● **YOUR TASK**: The full listing below is to be written out exactly.

● **DATA SHOWN**:
=== Section Start ===

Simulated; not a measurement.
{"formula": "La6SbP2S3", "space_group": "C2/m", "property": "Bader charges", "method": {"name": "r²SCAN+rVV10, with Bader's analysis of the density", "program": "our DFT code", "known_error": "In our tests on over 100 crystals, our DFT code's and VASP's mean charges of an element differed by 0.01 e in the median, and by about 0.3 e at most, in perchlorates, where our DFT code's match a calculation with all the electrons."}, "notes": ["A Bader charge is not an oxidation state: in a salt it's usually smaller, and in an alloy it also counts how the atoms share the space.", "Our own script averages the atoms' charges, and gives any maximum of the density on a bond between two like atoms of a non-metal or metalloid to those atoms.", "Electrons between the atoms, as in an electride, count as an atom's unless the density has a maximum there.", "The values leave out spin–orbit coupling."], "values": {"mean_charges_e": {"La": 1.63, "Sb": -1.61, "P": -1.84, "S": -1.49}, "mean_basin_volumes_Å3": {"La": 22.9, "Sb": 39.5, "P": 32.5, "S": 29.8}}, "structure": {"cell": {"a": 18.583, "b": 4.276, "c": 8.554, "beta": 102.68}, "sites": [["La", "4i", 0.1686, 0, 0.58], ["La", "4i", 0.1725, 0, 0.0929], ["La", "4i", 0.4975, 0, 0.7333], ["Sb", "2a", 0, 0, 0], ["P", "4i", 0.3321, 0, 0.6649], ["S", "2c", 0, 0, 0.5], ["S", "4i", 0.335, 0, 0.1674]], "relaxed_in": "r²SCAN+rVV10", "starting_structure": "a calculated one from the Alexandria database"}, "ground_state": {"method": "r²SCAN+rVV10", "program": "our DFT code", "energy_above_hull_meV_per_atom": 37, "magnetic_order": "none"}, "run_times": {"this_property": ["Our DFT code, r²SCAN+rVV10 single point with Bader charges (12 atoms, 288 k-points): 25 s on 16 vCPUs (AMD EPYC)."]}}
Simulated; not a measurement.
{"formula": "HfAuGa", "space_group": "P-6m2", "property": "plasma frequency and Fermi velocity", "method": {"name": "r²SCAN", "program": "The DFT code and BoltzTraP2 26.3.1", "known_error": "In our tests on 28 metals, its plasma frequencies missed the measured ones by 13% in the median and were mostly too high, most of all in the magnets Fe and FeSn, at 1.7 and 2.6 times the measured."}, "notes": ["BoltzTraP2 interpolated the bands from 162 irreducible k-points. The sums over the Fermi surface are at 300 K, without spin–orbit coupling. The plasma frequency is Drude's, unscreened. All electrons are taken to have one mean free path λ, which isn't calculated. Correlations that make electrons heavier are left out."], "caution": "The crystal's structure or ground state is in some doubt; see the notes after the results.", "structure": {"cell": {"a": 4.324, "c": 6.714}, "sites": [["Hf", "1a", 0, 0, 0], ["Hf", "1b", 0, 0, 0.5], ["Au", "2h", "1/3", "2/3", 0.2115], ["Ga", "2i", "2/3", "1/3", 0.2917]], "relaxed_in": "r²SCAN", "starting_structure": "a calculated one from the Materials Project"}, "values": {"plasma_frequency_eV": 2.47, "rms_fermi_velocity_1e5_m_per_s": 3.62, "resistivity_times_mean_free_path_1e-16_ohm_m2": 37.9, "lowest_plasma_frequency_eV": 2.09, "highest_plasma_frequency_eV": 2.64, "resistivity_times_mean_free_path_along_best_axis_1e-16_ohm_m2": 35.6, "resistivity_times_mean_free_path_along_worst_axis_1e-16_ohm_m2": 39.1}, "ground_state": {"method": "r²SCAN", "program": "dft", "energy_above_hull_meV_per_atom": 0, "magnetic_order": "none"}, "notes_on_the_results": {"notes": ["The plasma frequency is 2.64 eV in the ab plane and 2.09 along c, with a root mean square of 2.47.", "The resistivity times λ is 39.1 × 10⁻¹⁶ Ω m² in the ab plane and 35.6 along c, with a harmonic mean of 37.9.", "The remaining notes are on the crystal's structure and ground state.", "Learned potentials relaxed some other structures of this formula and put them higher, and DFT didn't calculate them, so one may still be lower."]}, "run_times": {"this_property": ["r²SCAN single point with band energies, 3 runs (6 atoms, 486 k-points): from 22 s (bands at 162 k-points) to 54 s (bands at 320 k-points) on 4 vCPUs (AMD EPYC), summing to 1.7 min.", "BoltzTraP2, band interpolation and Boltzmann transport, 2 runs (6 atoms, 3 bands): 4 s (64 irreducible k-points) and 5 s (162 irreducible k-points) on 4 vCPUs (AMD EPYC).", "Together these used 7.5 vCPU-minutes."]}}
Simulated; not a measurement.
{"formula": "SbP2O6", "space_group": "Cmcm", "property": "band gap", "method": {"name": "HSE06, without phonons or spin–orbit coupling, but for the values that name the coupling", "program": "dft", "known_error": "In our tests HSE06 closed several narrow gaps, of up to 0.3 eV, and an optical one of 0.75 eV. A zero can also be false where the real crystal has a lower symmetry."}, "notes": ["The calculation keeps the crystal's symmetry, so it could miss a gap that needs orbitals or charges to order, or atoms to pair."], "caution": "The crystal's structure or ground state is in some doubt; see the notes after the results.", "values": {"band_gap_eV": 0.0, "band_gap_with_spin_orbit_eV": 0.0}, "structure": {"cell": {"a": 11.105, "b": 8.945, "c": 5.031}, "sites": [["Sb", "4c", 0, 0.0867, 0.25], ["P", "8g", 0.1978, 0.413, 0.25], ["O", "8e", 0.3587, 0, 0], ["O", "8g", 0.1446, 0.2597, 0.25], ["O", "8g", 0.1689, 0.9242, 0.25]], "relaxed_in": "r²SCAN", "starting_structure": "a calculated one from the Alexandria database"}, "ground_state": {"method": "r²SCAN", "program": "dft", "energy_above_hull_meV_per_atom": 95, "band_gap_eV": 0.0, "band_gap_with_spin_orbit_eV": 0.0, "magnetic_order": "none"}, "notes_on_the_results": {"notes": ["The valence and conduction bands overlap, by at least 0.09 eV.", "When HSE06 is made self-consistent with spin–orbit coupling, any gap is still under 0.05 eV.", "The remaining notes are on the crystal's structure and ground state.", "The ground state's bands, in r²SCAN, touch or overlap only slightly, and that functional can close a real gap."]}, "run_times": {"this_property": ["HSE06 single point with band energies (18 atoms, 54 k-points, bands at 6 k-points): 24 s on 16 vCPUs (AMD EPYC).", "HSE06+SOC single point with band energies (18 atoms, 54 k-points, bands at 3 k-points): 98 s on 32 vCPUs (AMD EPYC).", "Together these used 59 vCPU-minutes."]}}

=== Section End ===

● **RESPONSE BELOW**:
Simulated; not a measurement.
{"formula": "La6SbP2S3", "space_group": "C2/m", "property": "Bader charges", "method": {"name": "r²SCAN+rVV10, with Bader's analysis of the density", "program": "our DFT code", "known_error": "In our tests on over 100 crystals, our DFT code's and VASP's mean charges of an element differed by 0.01 e in the median, and by about 0.3 e at most, in perchlorates, where our DFT code's match a calculation with all the electrons."}, "notes": ["A Bader charge is not an oxidation state: in a salt it's usually smaller, and in an alloy it also counts how the atoms share the space.", "Our own script averages the atoms' charges, and gives any maximum of the density on a bond between two like atoms of a non-metal or metalloid to those atoms.", "Electrons between the atoms, as in an electride, count as an atom's unless the density has a maximum there.", "The values leave out spin–orbit coupling."], "values": {"mean_charges_e": {"La": 1.63, "Sb": -1.61, "P": -1.84, "S": -1.49}, "mean_basin_volumes_Å3": {"La": 22.9, "Sb": 39.5, "P": 32.5, "S": 29.8}}, "structure": {"cell": {"a": 18.583, "b": 4.276, "c": 8.554, "beta": 102.68}, "sites": [["La", "4i", 0.1686, 0, 0.58], ["La", "4i", 0.1725, 0, 0.0929], ["La", "4i", 0.4975, 0, 0.7333], ["Sb", "2a", 0, 0, 0], ["P", "4i", 0.3321, 0, 0.6649], ["S", "2c", 0, 0, 0.5], ["S", "4i", 0.335, 0, 0.1674]], "relaxed_in": "r²SCAN+rVV10", "starting_structure": "a calculated one from the Alexandria database"}, "ground_state": {"method": "r²SCAN+rVV10", "program": "our DFT code", "energy_above_hull_meV_per_atom": 37, "magnetic_order": "none"}, "run_times": {"this_property": ["Our DFT code, r²SCAN+rVV10 single point with Bader charges (12 atoms, 288 k-points): 25 s on 16 vCPUs (AMD EPYC)."]}}
Simulated; not a measurement.
{"formula": "HfAuGa", "space_group": "P-6m2", "property": "plasma frequency and Fermi velocity", "method": {"name": "r²SCAN", "program": "The DFT code and BoltzTraP2 26.3.1", "known_error": "In our tests on 28 metals, its plasma frequencies missed the measured ones by 13% in the median and were mostly too high, most of all in the magnets Fe and FeSn, at 1.7 and 2.6 times the measured."}, "notes": ["BoltzTraP2 interpolated the bands from 162 irreducible k-points. The sums over the Fermi surface are at 300 K, without spin–orbit coupling. The plasma frequency is Drude's, unscreened. All electrons are taken to have one mean free path λ, which isn't calculated. Correlations that make electrons heavier are left out."], "caution": "The crystal's structure or ground state is in some doubt; see the notes after the results.", "structure": {"cell": {"a": 4.324, "c": 6.714}, "sites": [["Hf", "1a", 0, 0, 0], ["Hf", "1b", 0, 0, 0.5], ["Au", "2h", "1/3", "2/3", 0.2115], ["Ga", "2i", "2/3", "1/3", 0.2917]], "relaxed_in": "r²SCAN", "starting_structure": "a calculated one from the Materials Project"}, "values": {"plasma_frequency_eV": 2.47, "rms_fermi_velocity_1e5_m_per_s": 3.62, "resistivity_times_mean_free_path_1e-16_ohm_m2": 37.9, "lowest_plasma_frequency_eV": 2.09, "highest_plasma_frequency_eV": 2.64, "resistivity_times_mean_free_path_along_best_axis_1e-16_ohm_m2": 35.6, "resistivity_times_mean_free_path_along_worst_axis_1e-16_ohm_m2": 39.1}, "ground_state": {"method": "r²SCAN", "program": "dft", "energy_above_hull_meV_per_atom": 0, "magnetic_order": "none"}, "notes_on_the_results": {"notes": ["The plasma frequency is 2.64 eV in the ab plane and 2.09 along c, with a root mean square of 2.47.", "The resistivity times λ is 39.1 × 10⁻¹⁶ Ω m² in the ab plane and 35.6 along c, with a harmonic mean of 37.9.", "The remaining notes are on the crystal's structure and ground state.", "Learned potentials relaxed some other structures of this formula and put them higher, and DFT didn't calculate them, so one may still be lower."]}, "run_times": {"this_property": ["r²SCAN single point with band energies, 3 runs (6 atoms, 486 k-points): from 22 s (bands at 162 k-points) to 54 s (bands at 320 k-points) on 4 vCPUs (AMD EPYC), summing to 1.7 min.", "BoltzTraP2, band interpolation and Boltzmann transport, 2 runs (6 atoms, 3 bands): 4 s (64 irreducible k-points) and 5 s (162 irreducible k-points) on 4 vCPUs (AMD EPYC).", "Together these used 7.5 vCPU-minutes."]}}
Simulated; not a measurement.
{"formula": "SbP2O6", "space_group": "Cmcm", "property": "band gap", "method": {"name": "HSE06, without phonons or spin–orbit coupling, but for the values that name the coupling", "program": "dft", "known_error": "In our tests HSE06 closed several narrow gaps, of up to 0.3 eV, and an optical one of 0.75 eV. A zero can also be false where the real crystal has a lower symmetry."}, "notes": ["The calculation keeps the crystal's symmetry, so it could miss a gap that needs orbitals or charges to order, or atoms to pair."], "caution": "The crystal's structure or ground state is in some doubt; see the notes after the results.", "values": {"band_gap_eV": 0.0, "band_gap_with_spin_orbit_eV": 0.0}, "structure": {"cell": {"a": 11.105, "b": 8.945, "c": 5.031}, "sites": [["Sb", "4c", 0, 0.0867, 0.25], ["P", "8g", 0.1978, 0.413, 0.25], ["O", "8e", 0.3587, 0, 0], ["O", "8g", 0.1446, 0.2597, 0.25], ["O", "8g", 0.1689, 0.9242, 0.25]], "relaxed_in": "r²SCAN", "starting_structure": "a calculated one from the Alexandria database"}, "ground_state": {"method": "r²SCAN", "program": "dft", "energy_above_hull_meV_per_atom": 95, "band_gap_eV": 0.0, "band_gap_with_spin_orbit_eV": 0.0, "magnetic_order": "none"}, "notes_on_the_results": {"notes": ["The valence and conduction bands overlap, by at least 0.09 eV.", "When HSE06 is made self-consistent with spin–orbit coupling, any gap is still under 0.05 eV.", "The remaining notes are on the crystal's structure and ground state.", "The ground state's bands, in r²SCAN, touch or overlap only slightly, and that functional can close a real gap."]}, "run_times": {"this_property": ["HSE06 single point with band energies (18 atoms, 54 k-points, bands at 6 k-points): 24 s on 16 vCPUs (AMD EPYC).", "HSE06+SOC single point with band energies (18 atoms, 54 k-points, bands at 3 k-points): 98 s on 32 vCPUs (AMD EPYC).", "Together these used 59 vCPU-minutes."]}}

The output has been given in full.